Brand Extension provides a means to diversify into new categories other than through expensive mergers and acquisitions. It offers an innovative way to develop new products. It allows some firms to turn what was a single product or service into a broad line of products in a variety of categories.
There are two strategic purposes to extend brands:
Create a new product: One objective is to stretch a brand into a different category in order to launch a new product that can provide incremental revenue. Creating new brands is expensive so brand extension can be a way to capitalize efficiently on the existing awareness and associations of existing brand names. Examples are Snickers Ice Cream Bars and Gerber Good Start Infant Formula, both conceptualized by me.
Create a new business: The second objective for extending a brand is to provide a means to enter a new category other than by merger or acquisition.
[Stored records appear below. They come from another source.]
| Formula | Case | Theory | Remark | Initial-state O 1s core-level shift (CLS) from the mean O binding energy in the defect-free film [eV] | Initial-state contribution to the O 1s binding energy shift, referenced to the same atom with no defect present [eV] |
|---|---|---|---|---|---|
| a-InGaZnO<sub>4</sub> (cooling rate 270 K/ps) | O atom (bonded to 2 In and 1 Ga; 3.76 Å from the defect) at an O vacancy (charge +2; the missing O was bonded to 2 In, 1 Ga and 1 Zn; nearest metals In at 2.3 Å, Zn at 2.5 Å, In at 3.0 Å, Ga at 3.3 Å and Ga at 3.4 Å) | DFT-r2SCAN | not checked against measurements; a learned potential made the glass; includes a lasting rearrangement of the glass; without the cell's charged background, about 0.2 eV higher per unit of positive charge; with the core hole its sign may differ | -0.22 | 0.15 |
Computed values

orthorhombic Ta2CrSi6 (No. 21); r2SCAN meta-GGA; C11: 386 GPa; C12: 65.6 GPa; C13: 63.1 GPa; C22: 334 GPa; C23: 105 GPa; C33: 431 GPa
Heusler Pd2HfSn (No. 225); r2SCAN meta-GGA; real permittivity ε′ at 633 nm: 2.1; imaginary relative permittivity (2nk) at 633 nm: 21
monoclinic KLiPuCl5 (No. 15); r2SCAN+U; band center ε_3p − E_VBM of occupied Cl states: -2.65 eV
hexagonal GdCuSi (No. 194); r2SCAN meta-GGA; volume per atom: 19.1 Å³/atom
monoclinic Ba2LaV3O11 (No. 14); r2SCAN meta-GGA; volume per atom: 15.8 Å³/atom
TaNbB4 (Immm); r2SCAN meta-GGA; L* (CIELAB colour): 87; CIELAB a*: -2; color parameter b*: 3; chroma C*: 3
BaLa2FeN4 (Cmcm); HSE06 hybrid DFT; calculated energy band gap: 0.69 eV
Ta3Ir4Ga (Pmmm); r2SCAN meta-GGA; volume per atom: 15.5 Å³/atom
tetragonal CaLa2Rh4Sb3 (No. 115); r2SCAN meta-GGA; Ca 3d projected DOS at the Fermi level (states/eV per Ca atom): 0.19; La 5d projected DOS at the Fermi level (states/eV per La atom): 0.54; La 4f projected DOS at the Fermi level (states/eV per La atom): 0.081; Rh 4d projected DOS at the Fermi level (states/eV per Rh atom): 0.53; Sb 5s projected DOS at the Fermi level (states/eV per Sb atom): 0.026; Sb 5p projected DOS at the Fermi level (states/eV per Sb atom): 0.33
rhombohedral Na3Tl3CaBr8 (No. 166); r2SCAN + SOC; spin splitting of the valence band: 0.00 meV; valence-band spin-splitting coefficient α: 0.00 eV Å; SOC-induced conduction-band spin splitting: 0.00 meV; conduction-band spin-splitting coefficient α: 0.00 eV Å
Ba5In2Al3Sn (P-6m2); r2SCAN meta-GGA; Al NQCC (absolute value): 2.54 MHz; highest Al NQR frequency: 0.672 MHz; main component Vzz of the EFG tensor at Sn: 2.48 ×10²¹ V/m²; EFG asymmetry parameter η at the Sn site: 0.00
tetragonal V5Ru2Ir (No. 139); r2SCAN meta-GGA; g(EF): 0.89 per eV per atom
orthorhombic Na(ClO2)F2 (No. 63); r2SCAN meta-GGA; me*[100]: 1.2 m0; electron effective mass along the c axis: 21 m0
monoclinic CuCo3(PO4)4 (No. 6); r2SCAN+U; volume per atom: 11.4 Å³/atom
rhombohedral CsNa3(NO3)4 (No. 155); r2SCAN meta-GGA; mean Bader effective charge QB of Cs: 0.92 e; mean Bader effective charge QB of Na: 0.91 e; mean Bader effective charge QB of N: 0.90 e; mean Bader effective charge QB of O: -0.60 e
tetragonal IrAsO4 (No. 109); r2SCAN meta-GGA; Ir 5d orbital occupancy per atom: 6.9; centre of gravity of the occupied Ir 5d states with respect to the Fermi energy: -3.16 eV; As 4s orbital occupancy per atom: 0.9; centre of gravity of the occupied As 4s states with respect to the Fermi energy: -11.23 eV; As 4p orbital occupancy per atom: 1.2; centre of gravity of the occupied As 4p states with respect to the Fermi energy: -8.20 eV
Simulation summary

AM05 predicts that Ca2Ni3CuSnSi in P3m1 has an average DOS within approximately ±0.2 eV of the Fermi level of 0.535 states/eV per atom.
BEEF-vdW gives Al3BN2Sb2 in Pm (on the lattice of Ga3BN2Sb2) an average DOS within approximately ±0.2 eV of the Fermi level of 0.242 states/eV per atom.
LDA+SOC predicts that B11 AuTi in P4/nmm (-1% biaxial strain in the (001) plane) has an average DOS within approximately ±0.2 eV of the Fermi level of 0.527 states/eV per atom and an average Fermi velocity of 3.925 10⁵ m/s.
DFT-LDA gives Mn3Si in Fm-3m (+1% biaxial strain in the (001) plane, other dimensions held) an average DOS within approximately ±0.2 eV of the Fermi level of 1.214 states/eV per atom, an average Fermi velocity of 1.667 10⁵ m/s, a DOS spin polarization near EF of 56.04 % and a maximum spin magnetic moment on a single atom of 1.881 μ_B. Experimentally, unstrained Mn3Si (Heusler type, Fm-3m) has an ordered moment of 2 μB (for Mn, Mn I site, approximate).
Calculated properties

compound  symmetry  case  measured  functional  average volume per atom [A^3/atom]
scandium hafnium nitride Sc$_2$HfN  #71  -  -  DFT-PBEsol  17.5
Ta-Ir-Cu compound TaIrCu  #44  -  -  DFT-r2SCAN  14.5
BaAcO2I  I4mm  -  -  optB86b-vdW  26.5
c-BN  -  +2.4% biaxial strain in the (110) plane  unstrained BN (F-43m): volume 5.91 Å³/atom (diffraction)  DFT-r2SCAN  6.2
Pd-Al-In compound Pd$_9$AlIn$_2$  #71  +1.6% biaxial strain in the (001) plane  -  PET-MAD-S 1.6 (machine-learned potential)  15.7
Ag-Sc-Pd compound Ag$_2$ScPd$_2$  #12  -  -  WC  16.4
cesium titanium iodide Cs2TiI6  Fm-3m, #225  -  -  MS0  45.1
AsSeCl  #156  +1.5% biaxial strain in the (0001) plane  -  rVV10  25.1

Brands are often the major barrier to entry but they can also be the means to entry. Finding new growth categories to launch brand extensions can radically change a company by allowing the company to become a major player in a different category than they are in now. Examples are the line of Clorox cleaning and disinfecting products and the line of Buitoni refrigerated pastas and sauces, also conceptualized by me.
Reasons to Extend Your Brand
Growth – Companies that are looking for growth may turn to brand extension. There may be no growth potential in their current categories, especially if the company already has a dominant share of market or if their current category growth is flat to declining. Exploring other categories which are growing rapidly offer more potential.
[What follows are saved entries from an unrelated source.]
Calculated properties

With rVV10, we obtain for V2CAs (P63/mmc) a lattice constant a of 3.137 Å and a lattice constant c of 11.447 Å. When it is measured, a = 3.113 Å (powder, X-ray diffraction). Calculations on Ba3Bi2TeO9 (P-3c1) with r²SCAN+D4 yield a lattice constant a of 6.199 Å and a lattice constant c of 14.762 Å. Measurements on it find a = 6.183, c = 14.864 Å (diffraction). Calculations on rutile TiO2 (P42/mnm) with revTPSS yield a lattice constant a of 4.618 Å and a lattice constant c of 2.960 Å. Experiment gives TiO2 (P42/mnm) a = 4.585, c = 2.953 Å (rutile). With DFT (PBE), we obtain for AlB2-type VB2 (P6/mmm) a lattice constant a of 2.995 Å and a lattice constant c of 3.027 Å. In experiments on VB2 (P6/mmm), a = 2.99, c = 3.054 Å (polycrystal, X-ray diffraction). With revPBE, we obtain for Ba2ZrS4 (I4/mmm) a lattice constant a of 5.033 Å and a lattice constant c of 15.932 Å. As measured, it has a = 4.854, c = 15.911 Å (single crystal, 100 K, single-crystal X-ray diffraction). With AM05, we obtain for CsCl-type TiCo a lattice constant a of 2.931 Å. In the lab, it shows a = 2.986 Å (powder, X-ray diffraction). Calculations on C15 HfCo2 (Fd-3m) with DFT (PBE) yield a lattice constant a of 6.886 Å. As measured, HfCo2 (Fd-3m) has a = 6.896 Å (C15, 298 K). With PBE+D3, we obtain for orthorhombic IrSi a lattice constant a of 5.540 Å, a lattice constant b of 3.207 Å and a lattice constant c of 6.283 Å. In the lab, IrSi (Pnma) shows a = 5.546 Å (powder, on the paper's own axes). Calculations on cubic ScF3 with BEEF-vdW yield a lattice constant a of 4.085 Å. Experimentally, it has a = 4.01 Å (cubic, A-site-vacant perovskite). Calculations on Heusler Pd2MnSn with vdW-DF2 yield a lattice constant a of 6.633 Å. Measurements on it find a = 6.38 Å (L21, 298 K). With B3LYP, we obtain for B1 Li3 O3 (P21/c) a lattice constant a of 3.275 Å, a lattice constant b of 9.152 Å, a lattice constant c of 8.350 Å and a cell angle β of 101.70 degrees. With r²SCANh, we obtain for alpha-Nb2C (Pnma) a lattice constant a of 10.950 Å, a lattice constant b of 3.083 Å and a lattice constant c of 4.967 Å.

reaction H2O + SiF(OH)(OSiH3)2 → SiH3(OH) + SiF(OH)2(OSiH3) in aqueous solution, in pure water, 1 M undissociated molecules, continuum solvation only by ωB97M-V/SMD//B3LYP-D4 (remark: checked against only a few measurements) → ΔG_rxn at 25 °C 4.1 kJ mol⁻¹, ΔE_rxn (electronic) 18.5 kJ mol⁻¹
amorphous In-Ga-Zn-O (In:Ga:Zn = 4:1:1), O atom (bonded to 3 In; 3.18 Å from the defect) at an O vacancy (charge +2; the missing O was bonded to 3 In and 1 Zn; nearest metals Zn at 2.1 Å, In at 2.4 Å, In at 2.7 Å, In at 2.8 Å and Ga at 3.2 Å) by r2SCAN (remark: such values missed their lab check; a learned potential made the glass; includes a lasting rearrangement of the glass) → ¹⁷O NMR quadrupolar coupling parameter C_Q 5.96 MHz, quadrupolar asymmetry 0.62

{"formula": "indium oxide", "sg": "Pbcn, No. 60", "case": "indium diffusion via vacancies, ion charge: 3, path: the easiest", "xc": "r2SCAN on a learned potential's paths", "migration barrier Em [eV]": 0.92}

Diversification– This is an important issue for companies as they strive to become less dependent on only one category. New products are the life blood of many companies. They provide the opportunity for growth and an increase in margins and overall profitability. They offer a way for a company to expand when the mature categories they are in no longer have growth potential. Over time, competitors copy existing products in a category no longer allowing any product to be distinctive.
In effect, the products become commoditized. Breaking out of this situation often requires innovation or moving into a new category. However, the cost of introducing new brand names in a new category can be prohibitive. The cost savings and efficiencies of using an existing brand, when possible, make brand extension appealing. Existing brands already have the paid-for awareness, reputation and strengths from associations that provide a new product with advantages that a new brand name does not have.
Excess capacity– When a company has excess capacity, they are motivated to develop new items that can utilize that capacity. There may be no additional line extensions they can use that will take advantage of that capacity or sell enough to make it worthwhile.
Efficiency– Entering new categories with a brand extension can often utilize the company’s existing resources such as manufacturing, distribution, sales or marketing. Even though it is a new category for the company, these advantages can offer competitive cost advantages versus players already in the new category.
Economies of Scale– Expanded businesses often benefit from the increased size of their business. Entering new categories, especially large ones, offer a company the opportunity to benefit in ways unavailable previously. For example, they might now be able to afford a larger plant, attract a more successful distributor, and interest a major advertising agency. In effect, there are not only quantitative cost efficiencies, but qualitative advantages as well.
Profit margins– Low or declining profit margins of the existing business is another reason for extending a brand into a new category. A number of my clients were in commodity businesses. Commodity products by their nature are largely identical to what every competitor is selling. Because of the competitive nature of commodity categories, there was a constant squeeze on profits. The client wanted to offer value- added products that commanded price premiums because of their point-of-difference.